Petitioner contends nonetheless that his Rule 60(b)(6) motion is not a successive § 2255 petition because "[t]hat is not the premise of said request under the present motion." Reply at 5. As noted above, however, Gonzalez makes clear that it is the relief sought, not the pleading's title, that determines whether the motion is a successive § 2255 petition. See 545 U.S. at 531 ("[A]lthough labeled a Rule 60(b) motion, [the motion] is in substance a successive habeas petition and should be treated accordingly."); see also United States v. Torres, 282 F.3d 1241, 1246 (10th Cir. 2002) ("Indeed, to allow a petition to avoid the bar against successive § 2255 petitions by simply styling a petition under a different name would severely erode the procedural restraints imposed under 28 U.S.C. §§ 2244(b)(3) and 2255."). Petitioner fails to explain how his motion to reopen his § 2255 proceedings in any way "challenges `the integrity of th[ose] proceedings.'" Washington, 653 F.3d at 1063. Consequently, the Court finds Petitioner's motion to be a successive § 2255 petition.

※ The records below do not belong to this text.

Simulation summary

According to PET-OMat-S (machine-learned potential), RuCoCu2Al2 (space group Fmm2) (remark: doubtful: it relaxed to a cell whose proportions differ from the given one's by over 8%) has an E_f of 0.00 eV/atom.
According to HSE06, monoclinic SrPbSCl2 (space group P2/m, #10) has a calculated smallest valence-to-conduction band gap at the same k-point of 2.996 eV and a directionally averaged hole effective mass (harmonic mean) of 1.617 m_0.
At the PBEsol level, trigonal TaWSi2C4 (space group P3m1, #156) shows a DOS within ~0.2 eV of E_F of 0.306 states/eV per atom.
At the r2SCAN level, monoclinic VRe (space group P21/m, #11) shows a D_calc of 14.15 g/cm^3, a mean nearest-neighbour (NN) spacing of 2.562 Å, a unit-cell edge length a of 2.653 Å, a b of 4.284 Å, a cell parameter along the c axis of 4.984 Å and an angle between the a and c axes of the conventional cell of 100.7 °.
At the MS-B86bl level, MnCo2Pb (space group Fm-3m) shows a DOS within ~0.2 eV of E_F of 0.564 states/eV per atom, an average v_F of 4.195 10⁵ m/s, a spin polarisation of the electronic states near the Fermi level of 4.78 % and a largest local spin magnetic moment μ_spin of 3.498 μB.
At the HSE06+BSE level, scheelite-type CaMoO4 shows a ground-state direct-exciton binding energy of 1.442 eV, a lowest optically allowed excitonic transition energy of 3.944 eV and a RI at 589 nm (incl. excitons) of 2.079. As measured, CaMoO4 (I41/a) has a refractive index of 1.974 (powellite, tetragonal, at 589 nm).
At the HSE06 level, hexagonal Sn4C2TeSe (space group P-6m2, #187) (under 9 GPa pressure) shows a volume per atom of 18.3 Å³ per atom.
At the r2SCAN+D4 level, monoclinic C6H3Cl2NO2 (space group P21/m, #11) (under 2 GPa pressure) (remark: doubtful) shows a directionally averaged hole effective mass (harmonic mean) of 3.662 m_0.
At the PBEsol level, MnFePd3Ni3 (space group C2/m) shows a total magnetic moment per atom of 1.21 Bohr magnetons per atom.
At the BEEF-vdW level, tetragonal Ta5CuAl4 (space group P4/mmm, #123) shows an E_f of -0.16 eV/atom.
At the PET-OMat-S (machine-learned potential) level, CrRu8 (space group I4/mmm) shows a G_VRH of 141.7 GPa, an aggregate Young's modulus Y (VRH) of 362.2 GPa, an elastic stiffness c11 of 503.1 GPa, an elastic stiffness c12 of 95.85 GPa, an elastic stiffness c13 of 216.6 GPa and an elastic stiffness c33 of 385.5 GPa.
At the PBEsol level, hexagonal Nb6FeBi2 (space group P-62m, #189) ((11-20)-plane biaxial strain: -1.5%) shows a DOS within ~0.2 eV of E_F of 0.759 states/eV per atom, an energy difference ΔE with respect to the unstrained lattice of 4.868 meV/atom and an average of the two in-plane principal stresses (tension taken as positive) of -2.983 GPa.
According to MACE-MPA-0+D3(BJ) (machine-learned potential), AlPSSe3 (space group P1) has a frequency of the lowest Γ-point optical mode (negative values denote imaginary frequencies) of 62.21 cm⁻¹.
According to r2SCAN+D3(BJ), Hf2ZrSe4Te2 (space group Cm) has a mean bond length between the Zr site and its 6 nearest neighbours of 2.759 Å.
At the rMS-RPBEl level, monoclinic AuCl3 (space group P21/c, #14) (+2.25% biaxial strain in (001), no Poisson relaxation) shows a calculated E_g of 1.56 eV.
At the r2SCAN level, trigonal LaSnSbO6 (space group P312, #149) shows a volume per atom of 14.3 Å³ per atom.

DFT results

r2SCANh gives Sb4Ta2O11 (P-1) (+1.5% biaxial strain in the (001) plane) a calculated band gap of 3.75 eV.
HSE gives SnCdBeO4 (P-42c) a calculated band gap of 2.68 eV.
r²SCAN predicts that TeS (P1) (at 0.5 GPa) (remark: doubtful: it relaxed to a cell whose proportions differ from the given one's by over 8%) has a calculated band gap of 1.12 eV.
HSE gives MoAg2LiO3F3 (R3) a calculated band gap of 3.68 eV.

Q: What does GGA-PBEsol give for W<sub>8</sub>NbMo intermetallic (P-1)?
A: The volume is 15.8 Å³/atom.

Task: estimate the PET-OMAD-S (machine-learned potential) result for the scandium gallium aluminum nitride ScGaAl<sub>2</sub>N<sub>4</sub> (P2/m).
Answer: volume 9.3 Å³/atom

Task: estimate the mBEEF result for Ba<sub>2</sub>Ca<sub>2</sub>P<sub>2</sub>O (I4/mmm).
Answer: volume 26.2 Å³/atom

Task: estimate the optB88-vdW result for the gallium aluminum nitride GaAlN<sub>2</sub> (P4/mmm) (at 12 GPa).
Answer: volume 8.9 Å³/atom

Task: estimate the HISS result for the lithium sodium hafnium telluride Li<sub>2</sub>Na<sub>2</sub>HfTe<sub>4</sub> (C222).
Answer: volume 54.1 Å³/atom

Task: estimate the GGA-PBEsol result for Sc<sub>2</sub>CoIn intermetallic (Cmmm).
Answer: volume 18.2 Å³/atom

Task: estimate the GGA-PBEsol result for Ge<sub>3</sub>SnO<sub>8</sub> (Pmmm).
Answer: volume 10.1 Å³/atom

Task: estimate the EAM (force field) result for TaAg<sub>2</sub>Cu<sub>3</sub> intermetallic (P4mm) (at 4 GPa) (remark: doubtful: it relaxed to a cell whose proportions differ from the given one's by over 8%).
Answer: volume 14.3 Å³/atom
Calculated properties

the (0001) Ta(SeO3)F3 surface (space group R-3, #148) was studied in r2SCAN+rVV10, where its surface energy equals 0.1 J m⁻².
Within r2SCAN+rVV10, ordered AlSb0.5As0.5 (space group Pmn2_1, #31) is found to have a total magnetic moment per atom of 0.0 Bohr magnetons per atom.
Sc3ThHfCN4 (space group C2/m) was studied in r²SCAN, where its atomic volume equals 13 Å3/atom.
Within r²SCAN, Sr3Au4Al4 (space group I-43m, #217) is found to have a total magnetic moment per atom of 0.0 Bohr magnetons per atom.
Within r²SCAN, Na3La(O2)3 (space group P2_13, #198) is found to have an enthalpy of formation of -1.6 eV/atom.
Within r2SCAN+rVV10, CsBa3O(N3)2F3 (space group C2/m, #12) is found to have an enthalpy of formation of -1.9 eV/atom.
CsCaYTe3 (space group P2_1/m, #11) was studied in r2SCAN+rVV10, where its bulk elastic modulus equals 33 GPa.
FeNi5Rh2 (space group I4/mmm, #139) was studied in r²SCAN, where its bulk elastic modulus equals 221 GPa.
Within r2SCAN+rVV10, Na2Ba4C12H7 (space group P-6m2, #187) is found to have a shear modulus of 54 GPa and an E of 132 GPa.
Within r²SCAN, Co3Ni2Pd (space group C2/m, #12) is found to have an enthalpy of formation of 0.0 eV/atom.
Ti3C2O (space group P6_3/mmc, #194) was studied in r²SCAN, where its total magnetic moment per atom equals 0.0 Bohr magnetons per atom.
NaCl-type lanthanum monoantimonide was studied in r²SCAN, where its bulk elastic modulus equals 55 GPa. Experiment gives it a bulk modulus of 71.5 GPa (powder, high-pressure X-ray diffraction).
ordered Zr0.5Ti0.5SnO3 (space group R3, #146) was studied in r²SCAN, where its enthalpy of formation equals -2.6 eV/atom.
the (001) SrNd2Co2ThO8 surface (space group P4/mmm, #123) was studied in r²SCAN (remark: may be polar), where its surface energy equals 1.8 J m⁻².
Within r²SCAN, Sc9Ti11Si12 (space group P-62m) is found to have an enthalpy of formation of -0.8 eV/atom.
Within r2SCAN+rVV10, Bi2MgTe4 (space group C2/m) is found to have an enthalpy of formation of -0.4 eV/atom.
strontium monoxide (space group P6_3/mmc, #194) was studied in HSE, where its calculated direct band gap equals 4.95 eV. Measurements on SrO (phase not stated) find a smallest direct gap of 5.79 eV (2 K, at X).
BaHf6N8 (space group P2/c, #13) was studied in r2SCAN+rVV10, where its atomic volume equals 14 Å3/atom.
Within r²SCAN, AuTaWO6 (space group C222_1, #20) is found to have an enthalpy of formation of -2.2 eV/atom.
Within r²SCAN, ScW3N6 (space group P6_3/mcm, #193) is found to have an enthalpy of formation of -0.7 eV/atom.
NaRu11O44(BrO3) (space group P1) was studied in optB86b-vdW, where its total magnetic moment per atom equals 0.0 Bohr magnetons per atom.
Within r²SCAN, the (10-10) Laves phase Mg2Cu3Si surface is found to have a vacuum work function of 4.0 eV.
Within r²SCAN, Ti5Nb4Pt6B18 (space group P-3m1, #164) is found to have an enthalpy of formation of -0.7 eV/atom.
Within r²SCAN, Ho3Sb5O12 (space group I-43m, #217) is found to have a STH binding energy of 0.72 eV and a STH level depth of 1.76 eV.
Cs2ZnO2 (space group Ibam, #72) was studied in r2SCAN+rVV10, where its bulk elastic modulus equals 35 GPa.
Interstitial H in YAuTe2 (space group Cm) was studied in the study of a defect (r2SCAN+rVV10, against HSE06's band edges), where its defect formation energy E_f (E_F at midgap, most favorable chemical potentials) equals 1.24 eV.
C15 HfW2 (space group Fd-3m, #227) was studied in r²SCAN, where its area-averaged γ of the equilibrium crystal shape (ECS) equals 3.28 J m⁻², its Wulff shape flatness equals 1, its elongation of the Wulff shape equals 1, its sphericity of the equilibrium crystal shape equals 0.98 and its energy of formation for a particle 5 nanometres in size equals 0.291 eV/atom.
Pd5Pb3 (space group C2/c, #15) was studied in revTPSS, where its calculated electronic band gap equals 0.0 eV.
Within rev-vdW-DF2, Pb6Zr5Se16 (space group C2/m, #12) is found to have an enthalpy of formation of -1.0 eV/atom.
Within r²SCAN, Th4Ni3Ge (space group Pmm2, #25) is found to have an atomic volume of 22 Å3/atom.
Th3CO4 (space group R-3m, #166) was studied in r²SCAN, where its atomic volume equals 16 Å3/atom.
LiGaAl2O2N2 (space group P-4m2) was studied in HSE, where its total magnetic moment per atom equals 0.0 Bohr magnetons per atom.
formula	symmetry	case	method	mean atomic volume [Å3/atom]	lab value
C2HgN2	#122	external pressure of 0.5 GPa	optPBE-vdW	20.4	C2HgN2 (I-42d) at ambient pressure: volume = 20.64 Å³/atom (diffraction)
ordered In0.25Ga0.25Al0.5N	#38	-	MACE-MPA-0 (machine-learned potential)	12.1	-
tantalum disulfide	#166	-2.4% (0001) biaxial strain	HSE06+D3(BJ)	17.7	unstrained TaS2 (Fmm2): volume = 35.06 Å³/atom (diffraction)
perovskite MgNi3C	-	-	GGA-PBEsol	10.7	-
CdLiPSe4	#82	-	BEEF-vdW	28.3	-
Ta5W	P-3m1	at 4 GPa	HSE	17.4	-
SnCdPb2Te4	#99	-	GGA-PBEsol	31.3	-
SnInZn2Pd4	#123	-	GGA-PBEsol	15.6	-
ThNa2Br6	#162	-	r2SCAN+D3(BJ)	33.0	-
PbZnAg2S4	#121	external pressure of 3 GPa	PET-OMat-S (machine-learned potential)	23.1	-
AuPd	I41/amd	-	r²SCAN	16.2	-
SbGa2Al3As6	#156	-	SOGGA	24.1	-
Ir2CaGe2	#69	-	DFT-LDA	17.3	-
ordered Cd0.6Zn0.4Se0.8Te0.2	#8	-	Stillinger-Weber (force field)	26.8	-
TiCsFrCl6	#216	-	PET-MAD-S 1.6+D3(BJ) (machine-learned potential)	29.3	-
ordered Zn0.5Mg0.5O	#59	-	GGA-PBEsol	9.5	-
Au2VNb	#123	+0.75% (110) biaxial strain	optPBE-vdW	16.8	-
CuPtMg4Ge2	#187	-	HSE	17.7	-
sodium disulfide	#12	-	r²SCAN	20.8	NaS (R-3m): volume = 26.23 Å³/atom (diffraction)
ordered Ga0.5Al0.5As0.5Sb0.5	#156	external pressure of 4 GPa	r²SCAN	24.4	-
Cu3Pt2	#166	-2.4% (0001) biaxial strain	GGA-PBEsol	12.7	-
Na3As-type sodium phosphide	-	-	PET-OMAD-S (machine-learned potential)	23.2	volume = 23.32 Å³/atom (165 K, diffraction)
BaZnO2	P3121	-3% uniaxial strain along [1-100]	rigid-ion Morse (force field)	16.9	unstrained BaZnO2 (P3121): volume = 16.84 Å³/atom (diffraction)
zinc-blende magnesium oxide	-	-	r²SCAN	11.8	MgO (Fm-3m): volume = 9.44 Å³/atom (diffraction)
Computed values

According to r²SCAN, SrPtO3 in R-3 has an electron effective mass of 3.44 m_e.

We ran GGA-PBEsol on Y4NO3 (Pm-3m) and found that its calculated band gap is 0.0 eV.

We ran r²SCAN+D3(BJ) on AuFeIBr3 (P1, triclinic) and found that its heat of formation is -0.6 eV/atom.

We ran mBEEF on zeta-Ta4C3 (R-3m, rhombohedral) and found that its electronic density of states near the Fermi level (within about 0.2 eV) is 0.226 states/eV per atom.

When Mg2Pd (Fm-3m, cubic) is calculated with r²SCAN, the mean atomic volume is 20 Å³/atom.

When Ba2Au2Zn (C2/m) (-0.8% biaxial strain in the (001) plane) is calculated with r²SCAN, the electronic density of states near the Fermi level (within about 0.2 eV) is 0.642 states/eV per atom, the energy difference ΔE with respect to the unstrained lattice is 0.435 meV per atom and the average in-plane stress (tensile positive) is -0.295 GPa.

We ran r²SCAN on ZrTi2GeO8 (Cm, monoclinic) (under an applied pressure of 2.5 GPa) and found that its electron effective mass m* is 1.17 mₑ.

When Ni3In2Te2 (C2/m, monoclinic) ((100)-plane biaxial strain: +1.5%) is calculated with r²SCAN, the lattice parameter a is 12.19 Å, the length of lattice vector b is 4.011 Å, the lattice constant c is 6.506 Å, the density is 7.968 g/cm³, the mean NN distance is 2.556 Å and the minimum first-shell coordination distance d_min of In is 2.677 Å.

When PtPdGeSi (Pm, monoclinic) (-1% [001] uniaxial strain) is calculated with r²SCAN, the calculated band gap is 0.0 eV.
- La16O48ReTi11 [R-3, No. 148]: r2SCAN+U energy of formation -3.61 eV/atom
- Bi3HfPbPt4Y3 [P-4m2, No. 115]: r2SCAN meta-GGA energy of formation -1.06 eV/atom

"A second or successive § 2255 petition may not be considered by the district court unless petitioner obtains a certificate authorizing the district court to do so." Washington, 653 F.3d at 1065 (citation omitted); see 28 U.S.C. § 2244(b)(3)(A) ("Before a second or successive application permitted by this section is filed in the district court, the applicant shall move in the appropriate court of appeals for an order authorizing the district court to consider the application."); see also 28 U.S.C. § 2255(h) ("A second or successive motion must be certified as provided in section 2244 by a panel of the appropriate court of appeals . . . ."). To date, Petitioner has not sought, and the Ninth Circuit has not issued, any such certificate authorizing Petitioner to file a successive § 2255 motion.3 Accordingly, this Court lacks jurisdiction to entertain Petitioner's successive § 2255 motion and must deny it.

IV. CONCLUSION

For the foregoing reasons, the Court DENIES Petitioner's motion to reopen proceedings under Rule 60(b)(6).

IT IS SO ORDERED.

FootNotes


1. All ECF citations refer to No. 99-CR-20106-LHK-2 unless specified otherwise.
2. Although Gonzalez was limited to § 2254 cases, the Ninth Circuit has held that Gonzalez's "analysis is equally applicable to § 2255 cases." Buenrostro I, 638 F.3d at 722.
3. Even if Petitioner had sought a certificate from the Ninth Circuit, the Court is skeptical that Petitioner could satisfy the § 2255(h) standard. Petitioner does not purport to rely on "newly discovered evidence that, if proven and viewed in light of the evidence as a whole, would be sufficient to establish by clear and convincing evidence that no reasonable factfinder would have found [him] guilty of the offense." 28 U.S.C. § 2255(h)(1). Nor does Petitioner purport to rely on "a new rule of constitutional law, made retroactive to cases on collateral review by the Supreme Court, that was previously unavailable." Id. § 2255(h)(2). Rather, Petitioner's motion relies on the U.S. Supreme Court's ruling in Lafler. However, Lafler cannot form the basis for an application for a second or successive motion under § 2255(h)(2) because the Ninth Circuit has already held that Lafler did not "decide[] a new rule of constitutional law." Buenrostro II, 697 F.3d at 1140.